◆ Selected text
[net.lang.c] setjmp: read the manual

dmr@research.UUCP (10/04/84)

V7, 4.[01]BSD, and SVr0 manuals include this sentence in the setjmp/longjmp
documentation (setjmp(3): "All accessible data have values as of the time
longjmp was called."  So setjmp shouldn't save register variables; they're
irrelevant.  That is,

   ...
	register x = 1;
	if (setjmp(sj_buf)) {
		printf("x = %d\n", x)
		exit(0);
	}
	x = 2;
	f();
   }
   f() { longjmp(sj_buf, 1); }

is supposed to print "x = 2" and longjmp is supposed to trace back in the
stack to make sure this happens.  (This is nontrivial, because the
place where the register that contained x was saved can be anywhere in
call chain.)

There is a very good reason for doing it this way: it makes
register and automatic variables behave the same.  The specification
could have said that data values are restored to those at
the time that setjmp was called, but it doesn't (and shouldn't:
that's a lot of stuff to save).

I checked the behavior on V8, 4.2BSD, and SVr2.  It works right
(prints 2) on V8 and 4.2, works wrong (prints 1) on SV (on VAX, 3B20, 3B2).
I don't have 4.2 or SVr2 manuals at hand so I don't know what they say.

					Dennis Ritchie

gnu@sun.uucp (John Gilmore) (10/10/84)

dmr says:
> V7, 4.[01]BSD, and SVr0 manuals include this sentence in the setjmp/longjmp
> documentation (setjmp(3): "All accessible data have values as of the time
> longjmp was called."  ...  (This is nontrivial, because the
> place where the register that contained x was saved can be anywhere in
> call chain.)
> 
> There is a very good reason for doing it this way: it makes
> register and automatic variables behave the same.
> 
> I checked the behavior on V8, 4.2BSD, and SVr2.  It works right
> (prints 2) on V8 and 4.2, works wrong (prints 1) on SV (on VAX, 3B20, 3B2).
> I don't have 4.2 or SVr2 manuals at hand so I don't know what they say.
> 
> 					Dennis Ritchie

There's a good reason for doing it the other way: efficiency.  The Sun
(4.2 on 68010's) setjmp(3) says:

       "All memory-bound data have values as of the time longjmp was called.
	The machine registers are restored to the values they had at the time
	setjmp was called.  But, because the register storage class is
	only a hint to the C compiler, variables declared as register
	variables may not necessarily be assigned to machine registers,
	so their values are unpredictable after a longjmp.  This is
	especially a problem for programmers trying to write machine-
	independent C routines."

We looked hard at this and decided to change the meaning of
setjmp/longjmp (to the above) rather than having EVERY function save
enough information to restore the registers to the desired state in
case the function's caller did a setjmp and some routine we call does a
longjmp.  On the VAX there is a call instruction that dumps all this
stuff on the stack for you (slowly; I understand a Modula compiler that
avoided the instruction sped itself up by 20%).  On the 68000 there is
no such whizzo instruction so we were forced to do it efficiently or
tell ourselves why not.  Longjmp wasn't a good enough reason.  Also,
some function calls internally generated by the compiler do not use the
standard calling sequence (again for efficiency) and this would have to
be abandoned too.

To fix a program that this breaks, you remove "register" declarations from
routines that call setjmp.  Not so bad.

◆ Exercise aim
Answer these from the forum thread on setjmp and longjmp:
(a) Which value is printed on V8 and 4.2, and which on SV?
(b) By what percentage did a Modula compiler speed itself up by avoiding the VAX call instruction?
(c) What does John Gilmore say you remove to fix a program that the Sun change breaks?

◆ Given data

DFT results

crystal, symmetry, case, method, remark, result, experiment
hcp Zn, P63/mmc, -, vdW-DF-cx, -, average DOS within approximately ±0.2 eV of the Fermi level 0.171 states/eV per atom; average Fermi velocity 14.72 10⁵ m/s, -
In2AlP3, P-3m1, P3m1 order with 33% unlike pairs, DFT (PBE), -, density 4.948 g/cc; mean NN distance 2.658 Å; unit-cell parameter a 3.812 Å; cell length c 18.64 Å, -
zincblende indium monoarsenide, -, ε_biax = -2.4% in the (001) plane, DFT (PBEsol), -, ΔE vs. the undeformed cell 7.949 meV per atom; average of the two in-plane principal stresses (tension taken as positive) -1.914 GPa, -
AlInZn2O5, "P63/mmc, #194", -, DFT (PBEsol), -, ε(0) 10.2, -
SnGe2SiO8, C2/m, -1% biaxial strain in the (001) plane, MS2, -, V/N 9.6 Å³/atom, -
Ga4In3P7, "R3m, #160", -, DFT (PBEsol), -, formation energy per atom -0.28 eV/atom, -
magnesium hafnate, "Pnma, #62", -, DFT (PBEsol), -, density 7.482 g/cc; mean NN distance 2.045 Å; unit-cell parameter a 5.449 Å; unit cell dimension b 7.744 Å; cell length c 5.276 Å; mean bond length between the Hf site and its 6 nearest neighbours 2.071 Å, -
BAlNSb, Pmm2, at 12 GPa, DFT (PBEsol), -, unit-cell parameter a 2.738 Å; unit cell dimension b 3.680 Å; cell length c 5.168 Å; density 5.535 g/cc; mean NN distance 1.846 Å; shortest center-to-vertex distance in the N coordination polyhedron 1.559 Å, -
GeSn3O4, -, 2D sheet, BLYP+SOC, doubtful, electron affinity χ 2.50 eV, -
Nb3TaAs2P2, "Cm, #8", -, DFT (PBE), without LO-TO splitting, maximum zone-center phonon frequency (no LO-TO splitting) 378 cm^-1, -
Bi3As3Te4Se2, "P3m1, #156", cell parameters taken from Bi3Sb3Te4Se2, HSE06 hybrid DFT, "doubtful: the step to a band edge, which was taken from another method's bands, may not hold here", theoretical minimum direct band gap 0.425 eV, -
berlinite AlPO4, P3121, -, DFT (PBE), -, unit-cell parameter a 5.062 Å; cell length c 11.17 Å; density 2.451 g/cc; mean NN distance 1.574 Å; shortest center-to-vertex distance in the P coordination polyhedron 1.538 Å; distance from P to its farthest first-shell neighbor 1.540 Å, "a = 4.942 Å (berlinite, 298 K, X-ray diffraction), density = 2.64 g/cm³ (berlinite, natural crystal)"
half-Heusler PdMnSb, -, -, DFT (PBEsol), -, V/N 19.8 Å³/atom, volume = 20.16 Å³/atom (diffraction)
FeCo, "R-3m, #166", -, DFT (PBEsol), -, magnetic moment 2.01 μ_B/atom, Fe0.5Co0.5 (Pm-3m): saturation moment per atom = 2.42 μB (magnetization)
Ni2CoFeB2, "Fmm2, #42", -, PET-OMat-S (machine-learned potential), -, V/N 8.8 Å³/atom, -
SnGe2O6, "C2/c, #15", ε_biax = +0.5% in the (001) plane, PET-MAD-S 1.6 (machine-learned potential), without LO-TO splitting, maximum zone-center phonon frequency (no LO-TO splitting) 962 cm^-1, -
Ge2Bi2Te5, "Cm, #8", ε_biax = -2.4% in the (001) plane, DFT (PBEsol), -, distance from Ge to its farthest first-shell neighbor 3.266 Å; lattice strain Δd/d0 of the (001) planes 1.344 %, -
Zn2Cd2S3Se, "P3m1, #156", -, r2SCAN meta-GGA, -, V/N 23.0 Å³/atom, -
HgNa2O2, "I4/mmm, #139", ε_biax = +0.8% in the (001) plane, DFT (PBE), -, ΔE vs. the undeformed cell 0.316 meV per atom; average of the two in-plane principal stresses (tension taken as positive) 0.595 GPa, -
B1 tantalum(IV) carbide, -, -, DFT-LDA, -, c44 193.8 GPa; Poisson's ratio (Hill) 0.226; polycrystalline longitudinal sound velocity 6.818 km/s; polycrystalline transverse sound velocity 4.057 km/s; Debye temperature derived from elastic moduli 605.9 K, "C44 = 190 GPa (B1, single crystal, neutron data), Poisson's ratio = 0.24 (298 K), Debye temperature = 573 K (from elastic constants, per gram-atom of alloy)"
ScAlN2, R-3m, +2% uniaxial strain along [11-20], DFT (PBEsol), doubtful, effective mass of electrons 0.36 m₀, -
α-TiO, C2/m, -, GFN1-xTB (tight binding), doubtful: it relaxed to a cell whose proportions differ from the given one's by over 8%, V/N 10.8 Å³/atom, volume = 10.80 Å³/atom (diffraction)
Au2PdPt, "P2/m, #10", [001] axis strained uniaxially by +0.5%, DFT (PBE), -, distance from Pt to its farthest first-shell neighbor 2.875 Å; average lateral strain -0.181 %, -
SiCO4, "P2, #3", -, DFT (PBE), doubtful: it includes the strain energy of another functional's geometry, formation energy per atom -1.77 eV/atom, -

◆ Answer area
(a) 2 on V8 and 4.2; 1 on SV.
(b) 20%.
(c) The "register" declarations from routines that call setjmp.